* _What the task asks_
Only the lines from the beginning of the data below through the line containing "[PET-MAD-S 1.6 (machine-learned" belong in the response, each copied exactly.

----- Records shown

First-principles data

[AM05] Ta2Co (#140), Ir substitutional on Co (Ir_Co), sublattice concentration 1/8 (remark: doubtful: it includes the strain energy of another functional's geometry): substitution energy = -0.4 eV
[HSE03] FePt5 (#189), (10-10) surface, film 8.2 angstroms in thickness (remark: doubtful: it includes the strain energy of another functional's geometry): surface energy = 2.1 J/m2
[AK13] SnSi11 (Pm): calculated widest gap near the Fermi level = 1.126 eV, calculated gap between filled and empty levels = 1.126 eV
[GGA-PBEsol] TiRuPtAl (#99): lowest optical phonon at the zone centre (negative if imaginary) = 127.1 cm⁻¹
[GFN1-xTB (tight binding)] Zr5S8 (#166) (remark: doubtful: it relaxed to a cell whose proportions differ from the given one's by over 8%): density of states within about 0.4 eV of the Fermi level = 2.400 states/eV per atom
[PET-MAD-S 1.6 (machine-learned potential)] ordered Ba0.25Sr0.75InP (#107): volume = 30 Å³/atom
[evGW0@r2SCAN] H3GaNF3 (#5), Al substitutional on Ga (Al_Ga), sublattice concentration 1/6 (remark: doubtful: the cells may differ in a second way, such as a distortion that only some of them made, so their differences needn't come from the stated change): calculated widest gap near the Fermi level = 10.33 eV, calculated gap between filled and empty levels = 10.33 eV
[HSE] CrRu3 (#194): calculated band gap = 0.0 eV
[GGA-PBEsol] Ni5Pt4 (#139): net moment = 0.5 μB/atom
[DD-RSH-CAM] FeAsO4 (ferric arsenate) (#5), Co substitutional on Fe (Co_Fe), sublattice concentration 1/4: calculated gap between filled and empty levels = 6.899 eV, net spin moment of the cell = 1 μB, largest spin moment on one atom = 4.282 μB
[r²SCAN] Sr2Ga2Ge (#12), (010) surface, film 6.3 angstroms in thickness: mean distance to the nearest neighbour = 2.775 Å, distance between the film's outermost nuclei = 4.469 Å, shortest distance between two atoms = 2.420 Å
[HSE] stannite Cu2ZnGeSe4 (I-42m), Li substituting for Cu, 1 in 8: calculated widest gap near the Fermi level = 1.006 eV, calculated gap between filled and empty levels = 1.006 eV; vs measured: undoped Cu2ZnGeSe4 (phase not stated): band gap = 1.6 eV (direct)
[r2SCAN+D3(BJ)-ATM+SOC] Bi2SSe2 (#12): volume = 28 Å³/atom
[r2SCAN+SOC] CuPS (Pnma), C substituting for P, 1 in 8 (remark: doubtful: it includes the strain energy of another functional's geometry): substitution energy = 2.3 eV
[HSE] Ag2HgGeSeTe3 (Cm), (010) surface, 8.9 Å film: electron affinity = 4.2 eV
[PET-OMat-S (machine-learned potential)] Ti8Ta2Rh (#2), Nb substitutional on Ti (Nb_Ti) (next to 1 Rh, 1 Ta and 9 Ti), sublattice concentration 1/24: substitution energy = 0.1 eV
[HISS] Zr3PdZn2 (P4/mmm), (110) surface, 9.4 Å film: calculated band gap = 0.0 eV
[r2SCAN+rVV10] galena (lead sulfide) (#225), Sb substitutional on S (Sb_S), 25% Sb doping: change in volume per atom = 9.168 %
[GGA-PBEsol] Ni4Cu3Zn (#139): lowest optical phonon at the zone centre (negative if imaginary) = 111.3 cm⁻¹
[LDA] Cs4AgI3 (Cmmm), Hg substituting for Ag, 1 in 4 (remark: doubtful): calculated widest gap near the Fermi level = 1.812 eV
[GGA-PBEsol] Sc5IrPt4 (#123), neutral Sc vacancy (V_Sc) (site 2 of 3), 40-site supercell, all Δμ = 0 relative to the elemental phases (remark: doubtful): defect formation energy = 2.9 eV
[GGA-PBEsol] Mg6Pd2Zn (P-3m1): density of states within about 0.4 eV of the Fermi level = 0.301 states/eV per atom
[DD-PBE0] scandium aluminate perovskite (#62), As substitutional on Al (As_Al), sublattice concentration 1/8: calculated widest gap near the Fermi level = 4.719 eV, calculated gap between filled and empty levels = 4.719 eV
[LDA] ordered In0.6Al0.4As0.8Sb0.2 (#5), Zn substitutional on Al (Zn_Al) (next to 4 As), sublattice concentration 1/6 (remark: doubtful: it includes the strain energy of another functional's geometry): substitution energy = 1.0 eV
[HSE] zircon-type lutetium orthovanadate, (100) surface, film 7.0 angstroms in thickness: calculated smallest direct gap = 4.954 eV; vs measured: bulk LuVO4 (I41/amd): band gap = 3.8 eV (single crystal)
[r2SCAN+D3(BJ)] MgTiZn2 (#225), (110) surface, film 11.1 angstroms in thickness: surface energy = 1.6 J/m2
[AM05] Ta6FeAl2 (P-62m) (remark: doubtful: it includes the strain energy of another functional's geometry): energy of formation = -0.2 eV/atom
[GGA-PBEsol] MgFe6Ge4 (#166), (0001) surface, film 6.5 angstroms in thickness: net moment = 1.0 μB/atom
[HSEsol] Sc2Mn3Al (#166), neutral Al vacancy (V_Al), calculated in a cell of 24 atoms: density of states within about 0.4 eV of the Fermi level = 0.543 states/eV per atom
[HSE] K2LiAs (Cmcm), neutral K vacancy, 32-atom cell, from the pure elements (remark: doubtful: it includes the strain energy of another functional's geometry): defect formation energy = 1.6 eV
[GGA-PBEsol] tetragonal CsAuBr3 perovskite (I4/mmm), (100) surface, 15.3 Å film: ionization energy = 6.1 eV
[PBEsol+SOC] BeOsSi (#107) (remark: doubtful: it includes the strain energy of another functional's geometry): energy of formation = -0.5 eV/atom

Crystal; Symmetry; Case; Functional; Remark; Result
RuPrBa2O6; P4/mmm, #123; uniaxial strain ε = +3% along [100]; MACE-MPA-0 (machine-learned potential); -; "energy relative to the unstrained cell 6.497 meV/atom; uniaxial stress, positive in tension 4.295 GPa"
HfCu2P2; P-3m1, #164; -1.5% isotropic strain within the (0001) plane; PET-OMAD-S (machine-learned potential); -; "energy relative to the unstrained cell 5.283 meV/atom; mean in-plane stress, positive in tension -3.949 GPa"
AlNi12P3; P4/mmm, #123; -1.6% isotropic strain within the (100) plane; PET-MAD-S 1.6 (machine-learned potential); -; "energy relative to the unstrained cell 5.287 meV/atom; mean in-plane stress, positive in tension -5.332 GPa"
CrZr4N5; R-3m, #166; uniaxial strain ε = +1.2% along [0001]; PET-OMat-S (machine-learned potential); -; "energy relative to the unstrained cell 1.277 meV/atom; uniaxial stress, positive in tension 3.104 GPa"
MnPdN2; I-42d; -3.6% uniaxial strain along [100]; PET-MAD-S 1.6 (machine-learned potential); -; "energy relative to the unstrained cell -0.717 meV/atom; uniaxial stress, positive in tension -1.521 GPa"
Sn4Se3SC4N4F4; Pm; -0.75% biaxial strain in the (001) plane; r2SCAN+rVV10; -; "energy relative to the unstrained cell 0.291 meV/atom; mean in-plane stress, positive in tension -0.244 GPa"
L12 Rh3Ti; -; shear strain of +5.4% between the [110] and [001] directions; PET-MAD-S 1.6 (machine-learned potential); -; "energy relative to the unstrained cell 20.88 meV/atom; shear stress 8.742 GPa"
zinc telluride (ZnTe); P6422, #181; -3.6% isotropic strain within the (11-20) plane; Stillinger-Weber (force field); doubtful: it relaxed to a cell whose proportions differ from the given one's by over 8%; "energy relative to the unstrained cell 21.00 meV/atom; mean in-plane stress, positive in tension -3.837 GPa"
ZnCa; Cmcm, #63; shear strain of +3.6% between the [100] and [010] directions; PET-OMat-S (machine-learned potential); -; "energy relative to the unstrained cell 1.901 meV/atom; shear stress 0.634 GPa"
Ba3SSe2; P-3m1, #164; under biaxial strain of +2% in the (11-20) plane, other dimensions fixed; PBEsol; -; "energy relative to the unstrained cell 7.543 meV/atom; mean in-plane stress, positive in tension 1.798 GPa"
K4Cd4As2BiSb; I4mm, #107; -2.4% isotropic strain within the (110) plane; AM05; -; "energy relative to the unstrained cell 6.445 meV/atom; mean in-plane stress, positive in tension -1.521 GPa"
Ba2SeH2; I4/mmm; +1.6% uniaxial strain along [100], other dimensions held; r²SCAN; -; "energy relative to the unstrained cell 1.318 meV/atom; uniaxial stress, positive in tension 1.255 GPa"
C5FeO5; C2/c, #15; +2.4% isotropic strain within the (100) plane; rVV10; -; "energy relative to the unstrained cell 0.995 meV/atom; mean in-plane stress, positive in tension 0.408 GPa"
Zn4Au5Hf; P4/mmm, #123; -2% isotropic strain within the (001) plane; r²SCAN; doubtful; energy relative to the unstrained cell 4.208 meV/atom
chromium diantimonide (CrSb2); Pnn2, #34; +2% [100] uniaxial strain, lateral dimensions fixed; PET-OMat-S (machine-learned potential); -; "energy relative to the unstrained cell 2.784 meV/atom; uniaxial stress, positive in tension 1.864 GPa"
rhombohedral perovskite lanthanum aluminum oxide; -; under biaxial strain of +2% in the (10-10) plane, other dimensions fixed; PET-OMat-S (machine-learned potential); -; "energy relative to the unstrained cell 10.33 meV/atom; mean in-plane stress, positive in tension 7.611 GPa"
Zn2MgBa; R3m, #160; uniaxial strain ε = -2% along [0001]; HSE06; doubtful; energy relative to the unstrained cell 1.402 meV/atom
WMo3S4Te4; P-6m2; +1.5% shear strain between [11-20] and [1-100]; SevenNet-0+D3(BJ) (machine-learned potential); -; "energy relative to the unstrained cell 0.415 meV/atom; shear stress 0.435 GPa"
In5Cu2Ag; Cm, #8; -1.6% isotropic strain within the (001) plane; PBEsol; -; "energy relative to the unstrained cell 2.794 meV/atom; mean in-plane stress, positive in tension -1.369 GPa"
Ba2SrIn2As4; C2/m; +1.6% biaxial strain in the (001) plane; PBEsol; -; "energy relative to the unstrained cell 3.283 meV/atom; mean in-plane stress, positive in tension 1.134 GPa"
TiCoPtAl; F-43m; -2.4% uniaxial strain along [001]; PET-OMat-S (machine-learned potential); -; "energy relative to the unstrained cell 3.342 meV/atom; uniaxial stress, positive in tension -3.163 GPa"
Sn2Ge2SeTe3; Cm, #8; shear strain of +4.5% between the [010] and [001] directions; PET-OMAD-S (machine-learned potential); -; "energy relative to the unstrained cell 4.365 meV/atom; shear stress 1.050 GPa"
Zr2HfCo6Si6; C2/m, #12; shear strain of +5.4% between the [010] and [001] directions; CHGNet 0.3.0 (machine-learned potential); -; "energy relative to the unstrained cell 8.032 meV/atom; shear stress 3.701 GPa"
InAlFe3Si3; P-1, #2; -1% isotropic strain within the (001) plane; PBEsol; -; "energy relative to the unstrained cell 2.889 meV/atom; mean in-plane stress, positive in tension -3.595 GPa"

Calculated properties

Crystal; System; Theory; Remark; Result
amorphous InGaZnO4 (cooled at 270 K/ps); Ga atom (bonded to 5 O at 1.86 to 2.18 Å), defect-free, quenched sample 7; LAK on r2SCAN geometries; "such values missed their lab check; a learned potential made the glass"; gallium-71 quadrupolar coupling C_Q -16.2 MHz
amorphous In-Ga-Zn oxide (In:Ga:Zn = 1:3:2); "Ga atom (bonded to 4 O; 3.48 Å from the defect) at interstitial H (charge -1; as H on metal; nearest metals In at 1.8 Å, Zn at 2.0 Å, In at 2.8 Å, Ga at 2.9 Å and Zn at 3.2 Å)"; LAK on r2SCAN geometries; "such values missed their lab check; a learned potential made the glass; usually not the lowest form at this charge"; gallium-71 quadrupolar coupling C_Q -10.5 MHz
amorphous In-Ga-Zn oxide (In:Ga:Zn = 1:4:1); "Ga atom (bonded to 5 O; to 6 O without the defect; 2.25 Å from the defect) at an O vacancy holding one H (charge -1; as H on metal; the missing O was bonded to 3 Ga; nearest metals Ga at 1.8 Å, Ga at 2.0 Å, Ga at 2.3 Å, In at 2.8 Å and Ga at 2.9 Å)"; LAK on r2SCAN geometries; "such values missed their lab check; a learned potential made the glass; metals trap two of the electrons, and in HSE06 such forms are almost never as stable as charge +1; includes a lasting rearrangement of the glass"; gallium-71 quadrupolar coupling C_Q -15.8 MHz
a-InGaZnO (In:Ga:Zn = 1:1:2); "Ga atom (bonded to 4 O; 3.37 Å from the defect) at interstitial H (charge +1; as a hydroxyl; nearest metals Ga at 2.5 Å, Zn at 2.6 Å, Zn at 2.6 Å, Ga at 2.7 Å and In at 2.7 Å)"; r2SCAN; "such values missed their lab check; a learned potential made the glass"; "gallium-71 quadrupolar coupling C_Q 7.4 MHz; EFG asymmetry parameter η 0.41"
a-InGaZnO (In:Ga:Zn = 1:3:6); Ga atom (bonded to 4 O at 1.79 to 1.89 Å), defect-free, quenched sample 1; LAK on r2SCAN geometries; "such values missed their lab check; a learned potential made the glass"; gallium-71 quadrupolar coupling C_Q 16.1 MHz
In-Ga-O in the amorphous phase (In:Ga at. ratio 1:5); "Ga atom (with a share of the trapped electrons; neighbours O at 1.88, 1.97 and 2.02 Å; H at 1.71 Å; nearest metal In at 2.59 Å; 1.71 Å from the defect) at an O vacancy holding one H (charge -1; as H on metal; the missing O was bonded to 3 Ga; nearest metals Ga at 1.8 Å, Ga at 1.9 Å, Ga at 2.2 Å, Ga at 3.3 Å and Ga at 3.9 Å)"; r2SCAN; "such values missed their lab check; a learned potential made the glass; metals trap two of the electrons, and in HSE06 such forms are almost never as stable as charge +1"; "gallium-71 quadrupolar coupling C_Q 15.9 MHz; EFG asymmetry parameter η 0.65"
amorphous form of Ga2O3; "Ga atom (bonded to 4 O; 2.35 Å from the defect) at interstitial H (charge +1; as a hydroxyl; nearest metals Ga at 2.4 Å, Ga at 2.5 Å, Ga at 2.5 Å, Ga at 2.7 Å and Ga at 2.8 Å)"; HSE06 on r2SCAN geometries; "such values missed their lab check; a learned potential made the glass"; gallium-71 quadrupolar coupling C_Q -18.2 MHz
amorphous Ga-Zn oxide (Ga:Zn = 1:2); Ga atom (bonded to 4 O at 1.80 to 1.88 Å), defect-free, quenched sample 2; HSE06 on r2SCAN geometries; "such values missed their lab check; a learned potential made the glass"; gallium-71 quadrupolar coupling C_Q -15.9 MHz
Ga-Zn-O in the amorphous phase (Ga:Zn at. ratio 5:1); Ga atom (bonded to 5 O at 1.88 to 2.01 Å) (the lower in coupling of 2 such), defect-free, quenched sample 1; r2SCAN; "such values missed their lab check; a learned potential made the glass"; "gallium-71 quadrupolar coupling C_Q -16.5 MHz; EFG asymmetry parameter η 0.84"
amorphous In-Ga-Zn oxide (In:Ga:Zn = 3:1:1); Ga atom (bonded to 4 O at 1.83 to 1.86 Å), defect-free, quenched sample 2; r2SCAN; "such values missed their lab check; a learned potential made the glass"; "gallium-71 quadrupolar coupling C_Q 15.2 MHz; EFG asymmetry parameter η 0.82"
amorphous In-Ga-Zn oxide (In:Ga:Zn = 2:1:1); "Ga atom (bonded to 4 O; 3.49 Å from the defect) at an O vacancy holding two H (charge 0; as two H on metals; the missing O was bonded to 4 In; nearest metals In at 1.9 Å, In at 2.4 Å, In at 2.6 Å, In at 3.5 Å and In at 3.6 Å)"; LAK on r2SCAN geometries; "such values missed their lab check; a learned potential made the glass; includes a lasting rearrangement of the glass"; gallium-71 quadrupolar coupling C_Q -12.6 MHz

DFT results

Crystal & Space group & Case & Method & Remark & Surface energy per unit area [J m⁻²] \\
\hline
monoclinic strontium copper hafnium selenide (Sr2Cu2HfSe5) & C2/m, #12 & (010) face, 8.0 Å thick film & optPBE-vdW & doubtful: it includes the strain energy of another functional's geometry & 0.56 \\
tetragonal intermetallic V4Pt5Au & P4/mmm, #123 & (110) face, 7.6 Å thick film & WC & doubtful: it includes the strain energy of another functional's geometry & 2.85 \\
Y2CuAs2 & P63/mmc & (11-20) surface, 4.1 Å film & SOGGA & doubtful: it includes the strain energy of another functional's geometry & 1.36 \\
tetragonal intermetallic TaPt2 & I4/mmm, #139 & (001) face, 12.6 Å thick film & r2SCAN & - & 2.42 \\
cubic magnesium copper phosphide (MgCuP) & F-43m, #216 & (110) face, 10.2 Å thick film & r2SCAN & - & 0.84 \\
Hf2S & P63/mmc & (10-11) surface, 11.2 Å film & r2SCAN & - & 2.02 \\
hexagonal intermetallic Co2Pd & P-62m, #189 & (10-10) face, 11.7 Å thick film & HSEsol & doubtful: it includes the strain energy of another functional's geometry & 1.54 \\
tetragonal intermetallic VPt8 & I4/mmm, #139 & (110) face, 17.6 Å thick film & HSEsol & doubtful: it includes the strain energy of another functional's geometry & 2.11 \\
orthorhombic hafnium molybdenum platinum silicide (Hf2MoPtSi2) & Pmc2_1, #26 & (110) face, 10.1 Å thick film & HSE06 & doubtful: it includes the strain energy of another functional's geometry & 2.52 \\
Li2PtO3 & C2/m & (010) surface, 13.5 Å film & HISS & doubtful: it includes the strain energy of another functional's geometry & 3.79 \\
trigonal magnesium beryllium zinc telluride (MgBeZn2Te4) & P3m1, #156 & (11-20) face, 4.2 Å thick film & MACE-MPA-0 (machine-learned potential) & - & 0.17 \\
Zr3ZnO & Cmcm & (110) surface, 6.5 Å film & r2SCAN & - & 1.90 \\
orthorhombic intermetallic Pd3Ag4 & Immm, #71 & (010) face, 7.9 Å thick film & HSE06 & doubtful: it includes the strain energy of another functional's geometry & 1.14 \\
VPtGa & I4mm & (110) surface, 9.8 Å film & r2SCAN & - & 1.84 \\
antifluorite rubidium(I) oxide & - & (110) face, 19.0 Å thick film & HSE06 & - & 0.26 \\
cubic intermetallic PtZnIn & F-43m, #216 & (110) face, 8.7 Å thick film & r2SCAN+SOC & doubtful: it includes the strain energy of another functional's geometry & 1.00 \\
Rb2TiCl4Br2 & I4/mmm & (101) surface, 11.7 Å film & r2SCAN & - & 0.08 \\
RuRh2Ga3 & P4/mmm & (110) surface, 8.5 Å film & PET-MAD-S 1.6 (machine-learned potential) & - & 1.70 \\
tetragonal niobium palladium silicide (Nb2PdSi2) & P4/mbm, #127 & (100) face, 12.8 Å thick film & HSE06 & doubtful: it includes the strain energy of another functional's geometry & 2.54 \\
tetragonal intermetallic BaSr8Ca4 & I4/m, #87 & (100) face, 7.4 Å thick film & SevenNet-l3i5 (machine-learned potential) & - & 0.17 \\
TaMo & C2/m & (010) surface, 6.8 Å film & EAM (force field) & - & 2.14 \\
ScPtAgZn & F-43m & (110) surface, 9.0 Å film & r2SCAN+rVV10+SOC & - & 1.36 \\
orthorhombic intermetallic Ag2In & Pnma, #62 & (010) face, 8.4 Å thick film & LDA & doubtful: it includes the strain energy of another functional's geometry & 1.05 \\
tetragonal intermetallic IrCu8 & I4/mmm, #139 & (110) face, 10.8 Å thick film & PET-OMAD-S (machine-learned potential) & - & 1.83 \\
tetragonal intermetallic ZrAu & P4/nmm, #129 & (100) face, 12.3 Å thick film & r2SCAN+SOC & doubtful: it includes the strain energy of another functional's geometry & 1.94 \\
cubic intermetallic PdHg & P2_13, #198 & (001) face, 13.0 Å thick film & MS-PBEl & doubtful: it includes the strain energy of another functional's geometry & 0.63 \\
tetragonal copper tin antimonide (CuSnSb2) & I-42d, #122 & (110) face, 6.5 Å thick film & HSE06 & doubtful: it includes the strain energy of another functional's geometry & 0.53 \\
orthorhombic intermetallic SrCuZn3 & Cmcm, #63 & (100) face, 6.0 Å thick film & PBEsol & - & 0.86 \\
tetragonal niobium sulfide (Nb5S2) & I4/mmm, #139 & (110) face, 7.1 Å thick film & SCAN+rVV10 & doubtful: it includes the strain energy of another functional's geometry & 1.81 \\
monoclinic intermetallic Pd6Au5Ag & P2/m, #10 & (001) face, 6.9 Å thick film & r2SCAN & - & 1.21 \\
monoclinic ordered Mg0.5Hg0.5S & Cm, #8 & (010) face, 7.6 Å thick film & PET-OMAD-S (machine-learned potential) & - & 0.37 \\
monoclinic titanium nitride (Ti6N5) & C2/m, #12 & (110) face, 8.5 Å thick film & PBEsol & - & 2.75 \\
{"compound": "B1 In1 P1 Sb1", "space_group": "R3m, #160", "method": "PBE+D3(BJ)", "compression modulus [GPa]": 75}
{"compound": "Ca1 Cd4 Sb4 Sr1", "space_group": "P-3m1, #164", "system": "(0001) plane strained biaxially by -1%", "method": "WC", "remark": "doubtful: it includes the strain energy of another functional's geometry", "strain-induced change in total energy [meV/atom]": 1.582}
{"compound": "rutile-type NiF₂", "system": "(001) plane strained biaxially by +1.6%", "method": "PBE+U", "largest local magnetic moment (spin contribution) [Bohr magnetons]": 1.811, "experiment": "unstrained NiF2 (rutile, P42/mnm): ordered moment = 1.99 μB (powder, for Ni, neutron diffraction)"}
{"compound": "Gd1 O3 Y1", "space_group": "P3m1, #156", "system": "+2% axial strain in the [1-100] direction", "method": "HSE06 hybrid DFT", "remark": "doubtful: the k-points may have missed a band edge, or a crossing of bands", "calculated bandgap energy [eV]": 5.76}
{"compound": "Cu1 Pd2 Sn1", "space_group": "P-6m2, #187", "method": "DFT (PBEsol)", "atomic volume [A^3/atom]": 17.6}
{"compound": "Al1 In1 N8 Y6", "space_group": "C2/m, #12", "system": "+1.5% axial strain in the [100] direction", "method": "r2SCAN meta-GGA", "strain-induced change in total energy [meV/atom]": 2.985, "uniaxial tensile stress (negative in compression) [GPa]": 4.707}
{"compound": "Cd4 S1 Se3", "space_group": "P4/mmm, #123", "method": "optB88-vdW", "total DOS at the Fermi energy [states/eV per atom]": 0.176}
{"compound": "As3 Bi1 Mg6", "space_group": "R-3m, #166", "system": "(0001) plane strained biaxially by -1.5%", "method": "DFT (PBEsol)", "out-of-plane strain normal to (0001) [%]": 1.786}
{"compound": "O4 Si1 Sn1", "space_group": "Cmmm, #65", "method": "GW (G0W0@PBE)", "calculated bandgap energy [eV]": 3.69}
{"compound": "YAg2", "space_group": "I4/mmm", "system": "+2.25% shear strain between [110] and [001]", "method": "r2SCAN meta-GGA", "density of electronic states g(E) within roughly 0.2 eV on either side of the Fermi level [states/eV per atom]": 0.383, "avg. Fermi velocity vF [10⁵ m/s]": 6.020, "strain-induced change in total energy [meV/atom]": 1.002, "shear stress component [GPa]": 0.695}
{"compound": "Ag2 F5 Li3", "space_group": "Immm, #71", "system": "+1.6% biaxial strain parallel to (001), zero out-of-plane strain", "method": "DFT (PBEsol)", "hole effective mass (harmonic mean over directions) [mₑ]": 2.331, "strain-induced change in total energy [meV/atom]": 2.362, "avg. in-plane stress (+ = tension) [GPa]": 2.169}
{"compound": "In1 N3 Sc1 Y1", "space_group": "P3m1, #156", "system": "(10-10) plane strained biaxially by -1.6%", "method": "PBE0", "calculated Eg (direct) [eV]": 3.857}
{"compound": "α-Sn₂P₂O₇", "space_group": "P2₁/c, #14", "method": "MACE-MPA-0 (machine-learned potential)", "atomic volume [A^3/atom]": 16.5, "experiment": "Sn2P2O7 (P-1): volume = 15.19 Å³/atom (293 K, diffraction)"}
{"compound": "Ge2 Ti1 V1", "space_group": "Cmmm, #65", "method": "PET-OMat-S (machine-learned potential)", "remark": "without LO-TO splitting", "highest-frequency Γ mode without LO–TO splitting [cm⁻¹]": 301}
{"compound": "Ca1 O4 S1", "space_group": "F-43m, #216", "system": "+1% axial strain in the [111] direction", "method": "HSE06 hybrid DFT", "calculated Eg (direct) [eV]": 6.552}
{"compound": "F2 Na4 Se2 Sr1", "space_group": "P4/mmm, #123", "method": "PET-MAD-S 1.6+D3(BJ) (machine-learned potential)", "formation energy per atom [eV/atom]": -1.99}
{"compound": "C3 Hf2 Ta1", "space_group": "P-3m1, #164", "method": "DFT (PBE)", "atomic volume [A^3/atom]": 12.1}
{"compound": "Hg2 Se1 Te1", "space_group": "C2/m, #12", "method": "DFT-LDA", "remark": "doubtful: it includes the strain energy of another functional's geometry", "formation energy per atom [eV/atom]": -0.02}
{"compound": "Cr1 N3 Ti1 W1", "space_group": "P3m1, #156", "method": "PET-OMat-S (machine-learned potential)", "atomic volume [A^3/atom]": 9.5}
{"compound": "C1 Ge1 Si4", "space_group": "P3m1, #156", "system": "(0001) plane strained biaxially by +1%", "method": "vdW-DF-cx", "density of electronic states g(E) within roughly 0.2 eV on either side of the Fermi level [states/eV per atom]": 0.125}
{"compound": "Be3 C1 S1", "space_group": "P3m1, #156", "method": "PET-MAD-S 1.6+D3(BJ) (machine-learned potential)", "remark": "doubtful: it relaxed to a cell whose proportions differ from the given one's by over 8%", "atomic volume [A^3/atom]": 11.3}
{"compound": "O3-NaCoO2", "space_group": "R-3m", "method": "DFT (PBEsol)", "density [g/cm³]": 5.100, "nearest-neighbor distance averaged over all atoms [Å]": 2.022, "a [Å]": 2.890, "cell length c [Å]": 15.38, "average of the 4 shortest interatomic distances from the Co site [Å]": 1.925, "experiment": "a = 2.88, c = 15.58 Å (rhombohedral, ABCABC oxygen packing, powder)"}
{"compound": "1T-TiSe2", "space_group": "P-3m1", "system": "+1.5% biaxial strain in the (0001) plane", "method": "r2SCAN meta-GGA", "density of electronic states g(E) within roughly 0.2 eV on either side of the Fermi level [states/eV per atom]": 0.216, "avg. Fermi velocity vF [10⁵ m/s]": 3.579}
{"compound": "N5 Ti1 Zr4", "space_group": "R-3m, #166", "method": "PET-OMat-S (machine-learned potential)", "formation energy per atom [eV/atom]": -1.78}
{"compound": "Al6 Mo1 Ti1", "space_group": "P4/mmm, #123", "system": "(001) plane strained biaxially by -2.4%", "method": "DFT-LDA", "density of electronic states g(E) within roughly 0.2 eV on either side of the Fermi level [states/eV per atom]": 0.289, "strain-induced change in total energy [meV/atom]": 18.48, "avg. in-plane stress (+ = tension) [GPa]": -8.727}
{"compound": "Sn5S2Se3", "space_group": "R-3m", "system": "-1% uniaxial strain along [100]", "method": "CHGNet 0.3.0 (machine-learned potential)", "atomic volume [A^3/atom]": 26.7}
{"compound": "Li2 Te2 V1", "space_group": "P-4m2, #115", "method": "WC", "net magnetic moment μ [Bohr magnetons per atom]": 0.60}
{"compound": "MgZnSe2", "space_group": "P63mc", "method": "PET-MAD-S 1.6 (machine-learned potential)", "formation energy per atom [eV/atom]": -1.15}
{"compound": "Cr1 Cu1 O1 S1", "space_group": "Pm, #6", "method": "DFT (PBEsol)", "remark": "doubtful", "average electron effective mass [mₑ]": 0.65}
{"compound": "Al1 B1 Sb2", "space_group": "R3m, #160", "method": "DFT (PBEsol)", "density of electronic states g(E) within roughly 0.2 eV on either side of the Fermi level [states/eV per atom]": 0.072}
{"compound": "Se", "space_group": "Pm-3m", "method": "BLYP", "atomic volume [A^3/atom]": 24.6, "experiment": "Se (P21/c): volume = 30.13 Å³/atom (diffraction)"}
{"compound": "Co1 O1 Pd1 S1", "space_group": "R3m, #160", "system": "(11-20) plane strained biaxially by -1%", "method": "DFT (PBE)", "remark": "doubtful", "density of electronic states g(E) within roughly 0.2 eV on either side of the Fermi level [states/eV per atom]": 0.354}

----------

* _Output for this exercise_
First-principles data

[AM05] Ta2Co (#140), Ir substitutional on Co (Ir_Co), sublattice concentration 1/8 (remark: doubtful: it includes the strain energy of another functional's geometry): substitution energy = -0.4 eV
[HSE03] FePt5 (#189), (10-10) surface, film 8.2 angstroms in thickness (remark: doubtful: it includes the strain energy of another functional's geometry): surface energy = 2.1 J/m2
[AK13] SnSi11 (Pm): calculated widest gap near the Fermi level = 1.126 eV, calculated gap between filled and empty levels = 1.126 eV
[GGA-PBEsol] TiRuPtAl (#99): lowest optical phonon at the zone centre (negative if imaginary) = 127.1 cm⁻¹
[GFN1-xTB (tight binding)] Zr5S8 (#166) (remark: doubtful: it relaxed to a cell whose proportions differ from the given one's by over 8%): density of states within about 0.4 eV of the Fermi level = 2.400 states/eV per atom
[PET-MAD-S 1.6 (machine-learned potential)] ordered Ba0.25Sr0.75InP (#107): volume = 30 Å³/atom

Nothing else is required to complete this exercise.